# TASK GOAL
In one to three sentences, explain for what purpose individuals are brought to Harvard University, according to the text on the Nieman-Berkman Klein Fellowship in Journalism Innovation.

# EXCERPT

****************************************

The *Nieman-Berkman Klein Fellowship in Journalism Innovation brings individuals to Harvard University to work on a specific course of research or a specific project relating to journalism innovation. The fellowship is a collaboration between the Nieman Foundation for Journalism and the Berkman Klein Center for Internet & Society at Harvard. Both organizations share a set of common interests around journalism, innovation, and the evolution of the digital space, and both have longstanding fellowship programs that offer a year of learning and collaboration with others in the Harvard community.

Proposals from Nieman-Berkman Klein Fellowship candidates may deal with any issue relating to journalism’s digital transformation. Examples include ideas for new revenue streams to fund journalism, the construction of new tools for reporting, or research into news consumption patterns. Candidates must explain how their proposals will benefit journalism.

On campus, Nieman-Berkman Klein Fellows draw upon the wealth of resources available at Harvard and in the surrounding area for their work. Along with the Nieman Foundation and the Berkman Klein Center, Cambridge is home to institutions such as the Harvard Business School, MIT’s Center for Civic Media, the Hauser Center for Nonprofit Organizations, the Shorenstein Center for Press, Politics and Public Policy, the Harvard Innovation Lab (i-lab) and other centers interested in journalism’s evolution.

Nieman-Berkman Klein Fellows are expected to fully participate in both the Nieman and Berkman Klein fellowship programs and serve as a bridge between them. They also are expected to share the results of their work with other fellows and through the Nieman Journalism Lab.

****************************************

# STORED DATA
DFT results

Au2SiTe3 [Cmc21] was studied in rVV10, where its bulk modulus B equals 22 GPa.

Within r2SCAN, La5AgS8 [F-43m] is found to have a mh* (harmonic average over directions) of 2.189 m0.

Within LDA, MoNi2Al [P63/mmc] (remark: doubtful: it includes the strain energy of another functional's geometry) is found to have an E_f of -0.2 eV per atom.

Cd2Sn2S3Se [R3m] was studied in MS-PBEl, where its E_f equals -0.4 eV per atom.

Within r2SCAN, PbHg2ZnS4 [Pmm2] is found to have an E_f of -0.5 eV per atom.

AlSb [F-43m] (+1% biaxial strain in the (111) plane) was studied in PET-OMat-S+D3(BJ) (machine-learned potential), where its total energy per atom referenced to zero strain equals 2.113 meV/atom and its half-trace of the in-plane stress tensor (compression negative) equals 1.132 GPa.

Within r2SCAN, ordered K1.5Na0.5N2Br [Cm] is found to have a mean Br-site bond distance (CN = 6) of 3.165 Å.

Within PBEsol, In3AlP3Bi [R3m] is found to have a volume per atom of 27 Å³/atom.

****************************************

# EXERCISE RESULT
Individuals are brought to Harvard University to work on a specific course of research or a specific project relating to journalism innovation.